The Gemara will often attempt to disprove the statement of an Amora from a Mishnah, Beraisa, or Tosefta. If no other Tana is known to share the opinion of the Amora, the Gemara will either explain the statement of either the Tana or Amora in such a way that they are not contradictory, or it will conclude that the opinion of the Amora has been disproved.
One of the rules upon which Talmudic discussion is based is that the words of the amora'im must always be in agreement with the teachings of the tanna'im. Thus, one of the most common questions found in the Gemara is "meisivei" - which brings a tanna'itic source like a Mishnah, baraisa or tosefta that seems to contradict the words of the amora. In his defense, the amora will have to explain how the statement of the tanna can be understood as being in agreement with his own, or else show that there is another tanna with whom the amora agrees. If the amora cannot reconcile his statement with the teaching of the tanna'im, the Gemara will conclude "teyuvta" - the statement is disproved.
The Mechaber in Kesef Mishna, Hilchos Mamrim 2:1 writes:
Amorim can't dispute Tannaim, and later generations can't dispute Amorim because the Amorim accepted the authority of the Tannaim, and the later generations accepted the authority of the Tannaim.
The Chazon Ish says that such acceptance is an acknowledgement that the earlier generations are more correct since they are wiser and closer to Sinai. (Chazon Ish, Letters 2:24) And the Maharal (Beer Hagolah 6) says that the Amoraim recognized their inferior state in relationship to the Tannaim and therefore didn't argue with them.
In Choshen Mishpat, siman 25, there is a lengthy discussion concerning to'eh bid'var mishna. While the general thrust of the halacha concerns dayanim and situations where their piskey din can be overturned, it does shed light on our issue as well, since the assumption about a d'var mishna is that it is something than we (at whatever generation the reader find himself) may not argue against.

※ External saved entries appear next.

Relaxed structures: La4AlSn3

One point defect at a time was put into La4AlSn3: La vacancy (next to 1 Al and 6 Sn); La vacancy (next to 7 Sn). The perfect cell has 32 atoms. Its lattice was held, and the atoms relaxed.

A neutral La vacancy (next to 1 Al and 6 Sn) in La4AlSn3 (Pmm2), 32-atom cell, relaxed in r2SCAN:
{"group": "Fmm2", "cell": {"a": 9.635, "b": 17.662, "c": 23.902}, "sites": [["Al", "4a", 0, 0, 0.3534], ["Al", "4a", 0, 0, 0.861], ["Al", "8c", 0, 0.2488, 0.8589], ["La", "4a", 0, 0, 0.0018], ["La", "8b", 0.25, 0.25, 0.2539], ["La", "8c", 0, 0.1225, 0.6374], ["La", "8c", 0, 0.1243, 0.1404], ["La", "8c", 0, 0.2468, 0], ["La", "8d", 0.2472, 0, 0.754], ["La", "16e", 0.2462, 0.1239, 0.3906], ["Sn", "8b", 0.25, 0.25, 0.1148], ["Sn", "8c", 0, 0.125, 0.7844], ["Sn", "8c", 0, 0.1265, 0.2827], ["Sn", "8d", 0.2471, 0, 0.1152], ["Sn", "16e", 0.2443, 0.1246, 0.5314]]}

A neutral La vacancy (next to 1 Al and 6 Sn) in La4AlSn3 (Pmm2), 32-atom cell, relaxed in PBEsol:
{"group": "Fmm2", "cell": {"a": 9.468, "b": 17.427, "c": 23.607}, "sites": [["Al", "4a", 0, 0, 0.1391], ["Al", "4a", 0, 0, 0.645], ["Al", "8c", 0, 0.2489, 0.141], ["La", "4a", 0, 0, 0.9984], ["La", "8b", 0.25, 0.25, 0.2468], ["La", "8c", 0, 0.1234, 0.361], ["La", "8c", 0, 0.1243, 0.8594], ["La", "8c", 0, 0.2455, 0.0006], ["La", "8d", 0.2481, 0, 0.2462], ["La", "16e", 0.246, 0.124, 0.609], ["Sn", "8b", 0.25, 0.25, 0.386], ["Sn", "8c", 0, 0.125, 0.216], ["Sn", "8c", 0, 0.1264, 0.7176], ["Sn", "8d", 0.248, 0, 0.8847], ["Sn", "16e", 0.2414, 0.1236, 0.4689]]}

A neutral La vacancy (next to 7 Sn) in La4AlSn3 (Pmm2), 32-atom cell, relaxed in r2SCAN:
{"group": "Fmm2", "cell": {"a": 9.635, "b": 17.662, "c": 23.902}, "sites": [["Al", "8c", 0, 0.1248, 0.484], ["Al", "8c", 0, 0.1254, 0.9849], ["La", "4a", 0, 0, 0.2637], ["La", "8b", 0.25, 0.25, 0.0149], ["La", "8c", 0, 0.1222, 0.6291], ["La", "8c", 0, 0.1246, 0.1251], ["La", "8c", 0, 0.2465, 0.2655], ["La", "8d", 0.2465, 0, 0.5155], ["La", "16e", 0.2462, 0.124, 0.8783], ["Sn", "4a", 0, 0, 0.4077], ["Sn", "4a", 0, 0, 0.9129], ["Sn", "8b", 0.25, 0.25, 0.1543], ["Sn", "8c", 0, 0.2492, 0.4091], ["Sn", "8d", 0.2466, 0, 0.1546], ["Sn", "16e", 0.2435, 0.1242, 0.7377]]}

A neutral La vacancy (next to 7 Sn) in La4AlSn3 (Pmm2), 32-atom cell, relaxed in PBEsol:
{"group": "Fmm2", "cell": {"a": 9.468, "b": 17.427, "c": 23.607}, "sites": [["Al", "8c", 0, 0.1248, 0.5157], ["Al", "8c", 0, 0.1253, 0.0148], ["La", "4a", 0, 0, 0.7359], ["La", "8b", 0.25, 0.25, 0.4844], ["La", "8c", 0, 0.1234, 0.3728], ["La", "8c", 0, 0.1244, 0.8749], ["La", "8c", 0, 0.2448, 0.734], ["La", "8d", 0.2473, 0, 0.4842], ["La", "16e", 0.2463, 0.1241, 0.1222], ["Sn", "4a", 0, 0, 0.0883], ["Sn", "4a", 0, 0, 0.5923], ["Sn", "8b", 0.25, 0.25, 0.3449], ["Sn", "8c", 0, 0.2492, 0.5909], ["Sn", "8d", 0.248, 0, 0.8456], ["Sn", "16e", 0.2403, 0.1234, 0.2621]]}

Mishna and gemara are accepted by all to be d'var mishna - meaning explicit piskey din in these texts ( dinim hamefurashim ). The Mechaber adds divrey haposkim. The Nos'ey Keylim have differing views as to what constitutes "haposkim". The Mechaber, for obvious reasons, did not include himself; however, later authorities do include him. For B'ney Ashkenaz, the Rama is included. Later authorities add the Shach and S'ma.
What we see from all of this, and the nos'ey keylim as well, is that there are many areas where we do not accept disagreement, and if someone does disagree, that position is rejected.
However, we also see, that in areas where there is no clear consensus, one has latitude to disagree.
One last point: There is a discussion in the Rama about an unresolved machlokes and how to decide. Rama says that one may not choose to follow the "katan" against the "gadol", rather follow the one who is "gadol b'chochma u-b'minyan", with minyan defined as the one who has the most followers ( see S'ma 18 ).
And of course do not forget what Rav Zera says in the name of Rava bar Zimona in Shabbos 112b.